Daily Report: Facebook Seeks Your Credit Card Number

Facebook is already privy to its users' e-mail addresses, wedding pictures and political beliefs. Now, as Somini Sengupta reports in Wednesday's New York Times, the company is nudging them to share a bit more: credit card numbers and offline addresses.

The nudge comes from a new Facebook service called Gifts. It allows Facebook users - only in the United States for now - to buy presents for their friends on the social network. On offer are items as varied as spices from Dean & DeLuca, pajamas from BabyGap and subscriptions to Hulu Plus, the video service. This week Facebook added iTunes gift cards.

The gift service is part of an aggressive moneymaking push aimed at pleasing Facebook's investors after the company's dismal stock market debut. Facebook has stepped up mobile advertising and is starting to customize the marketing messages it shows to users based on their Web browsing outside Facebook.

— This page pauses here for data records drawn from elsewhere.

Calculated properties

Task: estimate the r2SCAN+D3(BJ) result for ordered MoS$_{0.5}$Se$_{1.5}$ (P3m1, no. 156) (ε$_{biax}$ = +1% in the (0001) plane).
Answer: strain along the (0001) plane normal -0.398 %

Task: estimate the PBE0 result for AlGa$_2$N$_3$ (P$\bar{3}$m1, no. 164) (lattice parameters set to AlSc$_2$N$_3$ values).
Answer: theoretical E$_{gap}$ 2.49 eV
Measurements on AlGa2N3 (alloy, P63mc) find a band gap of 4.09 eV (film, photoluminescence peak).

Q: What does GGA-PBE give for NaAlH4 (I41/a) (-4.5% biaxial strain in the (001) plane, other dimensions held)?
A: The theoretical E$_{gap}$ is 4.53 eV.

Q: What does GGA-PBE give for L12 Pt$_3$Zn?
A: The minimum optical phonon frequency ω$_{min}$ at the Γ point (imaginary modes negative) is 105.6 cm-1.

Q: What does r²SCAN give for CoFe (Pm$\bar{3}$m, no. 221)?
A: The E$_f$ is -0.23 eV per atom.

Task: estimate the MACE-MPA-0+D3(BJ) (machine-learned potential) result for La$_5$LuO$_9$ (P3m1, no. 156).
Answer: minimum optical phonon frequency ω$_{min}$ at the Γ point (imaginary modes negative) 42.95 cm-1

Task: estimate the SevenNet-0 (machine-learned potential) result for Fe$_3$CoNi$_2$ (P4/mmm, no. 123).
Answer: minimum optical phonon frequency ω$_{min}$ at the Γ point (imaginary modes negative) 92.05 cm-1

Task: estimate the GGA-PBE result for In3AlP2As2 (Pmm2) (-3% biaxial strain in the (001) plane).
Answer: V/N 25.6 Å³ per atom

Q: What does DFT-LDA give for B1 yttrium nitride (ε$_{biax}$ = +1.6% in the (001) plane)?
A: The V/N is 14.3 Å³ per atom.
Measurements on unstrained YN (Fm-3m) find a volume of 14.65 Å³/atom (diffraction).

Task: estimate the DFT-LDA result for KCuTiN₂ (P4̄m2, No. 115) (+0.5% (001) biaxial strain).
Answer: minimum optical phonon frequency ω$_{min}$ at the Γ point (imaginary modes negative) 100.2 cm-1

Task: estimate the WC result for Ru (ruthenium).
Answer: V/N 13.4 Å³ per atom
In the lab, Ru (P63/mmc) shows a volume of 13.57 Å³/atom (diffraction).

Task: estimate the AM05 result for MnAu2 (I4/mmm) (at 15 GPa).
Answer: theoretical E$_{gap}$ 0.00 eV

Task: estimate the mBJ result for Pb$_7$S$_6$Se (C2/m, no. 12) (uniaxial strain ∥ [001]: +2%, transverse dimensions constant) (remark: doubtful).
Answer: electron effective mass 0.22 m₀

Task: estimate the PBE+U result for AgMnP2O7 (P21).
Answer: net magnetic moment μ 0.36 μ_B/atom

Q: What does GGA-PBE give for KLiH₂Te₂ (Pm, No. 6)?
A: The V/N is 28.8 Å³ per atom.

Q: What does rigid-ion Morse (force field) give for MgZnSn2O6 (R3) (-1.5% biaxial strain in the (0001) plane)?
A: The strain energy is 5.637 meV per atom and the average in-plane stress (tensile positive) is -5.404 GPa.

Calculated properties

r²SCAN gives Heusler MnCo2Sb (space group #225) a volume of 13.3 Å³/atom.
PET-MAD-S 1.6 (machine-learned potential) predicts that Ba2LaZrO6 (space group #12) (8 GPa) has a volume of 15.7 Å³/atom.
r²SCAN predicts that TiTa2Ge6 (space group #21) has a volume of 15.9 Å³/atom.
LDA predicts that TeBiBr (space group #156) has a volume of 32.5 Å³/atom.
PBEsol gives Zr2InN (space group #194) (+0.75% isotropic strain within the (0001) plane) a volume of 17.2 Å³/atom.
r²SCAN gives Sc2YAl2N5 (space group #160) a volume of 10.8 Å³/atom.
BLYP gives Rb2AgRhF6 (space group Fm-3m) a volume of 17.9 Å³/atom.
SevenNet-0 (machine-learned potential) gives BNbO4 (space group #216) (+2% isotropic strain within the (001) plane) a volume of 18.8 Å³/atom. Measurements on unstrained BNbO4 (I41/amd) find a volume of 8.81 Å³/atom (diffraction).
r²SCAN gives ordered Hf0.75Ti0.25P (space group #156) a volume of 17.4 Å³/atom.
HSE06 predicts that Ti2Li (space group #139) has a volume of 18.6 Å³/atom.
r2SCAN+SOC gives TiHfNbIr (space group F-43m) a volume of 16.8 Å³/atom.
HISS gives TiCu2Zn (space group #216) a volume of 13.2 Å³/atom.
PET-MAD-S 1.6 (machine-learned potential) predicts that RbRaF6 (space group #200) (ε_[001] = -1%, uniaxial) has a volume of 15.6 Å³/atom.
Stillinger-Weber (force field) gives Cd4HgSe5 (space group R3m) (at 4 GPa) a volume of 25.9 Å³/atom.
HISS predicts that Sr3SSe2 (space group #164) (ε_[1-100] = -0.5%, uniaxial) has a volume of 29.4 Å³/atom.
PET-MAD-S 1.6+D3(BJ) (machine-learned potential) predicts that Mg2Cd3S3Se2 (space group R3m) (-3% biaxial strain in the (0001) plane) has a volume of 24.3 Å³/atom.
PET-MAD-S 1.6+D3(BJ) (machine-learned potential) gives GaAl2P3 (space group #119) (-1% isotropic strain within the (001) plane) a volume of 19.9 Å³/atom.
PBEsol predicts that ordered Ga0.4Sc0.6N (space group #160) has a volume of 13.1 Å³/atom.
PBEsol predicts that InGa4AlNSb5 (space group #8) has a volume of 26.0 Å³/atom.
r²SCAN predicts that Au2In2SnSb (space group #115) has a volume of 24.9 Å³/atom.
r2SCAN+D3(BJ) predicts that ordered BaI1.5Br0.5 (space group #115) has a volume of 44.8 Å³/atom.
vdW-DF-C09 predicts that half-Heusler ScPdSb (space group F-43m) (+1.5% biaxial strain in the (001) plane) has a volume of 21.3 Å³/atom.
LDA predicts that CuYSn (space group #186) has a volume of 20.1 Å³/atom.
vdW-DF2 gives In2Ga2PSb3 (space group P3m1) a volume of 34.0 Å³/atom.
PET-OMAD-S (machine-learned potential) gives VTaO5 (space group C2/c) a volume of 14.8 Å³/atom. Experiment gives VTaO5 (Pnma) a volume of 16.19 Å³/atom (diffraction).
PBEsol predicts that Li2O (space group #225) (+0.8% isotropic strain within the (110) plane) has a volume of 8.1 Å³/atom. In the lab, unstrained Li2O (Fm-3m) shows a volume of 8.18 Å³/atom (diffraction).
BLYP gives MgZnS2 (space group I-42d) a volume of 23.1 Å³/atom.
PBEsol gives LiLuC (space group F-43m) a volume of 13.7 Å³/atom.
OFR2 gives W3Ru (space group #223) a volume of 15.3 Å³/atom.
HSE06 gives CdAc2O4 (space group #139) a volume of 16.7 Å³/atom.
HSE12 gives HfTaCu (space group #129) a volume of 17.5 Å³/atom.
HSE06 predicts that TaAgAl (space group #74) has a volume of 16.3 Å³/atom.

Those efforts seem to have brought some relief to Wall Str eet. Analysts issued more bullish projections for the company in recent days, and the stock is up 49 percent from its lowest point, closing Tuesday at $26.15, although that is still well below the initial offering price of $38.

To power the Gifts service, Facebook rented a warehouse in South Dakota and created its own software to track inventory and shipping. It will not say how much it earns from each purchase made through Gifts, though merchants that have a similar arrangement with Amazon.com give it a roughly 15 percent cut of sales.

If it catches on, the service would give Facebook a toehold in the more than $200 billion e-commerce market. Much more important, it would let the company accumulate a new stream of valuable personal data and use it to refine targeted advertisements, its bread and butter.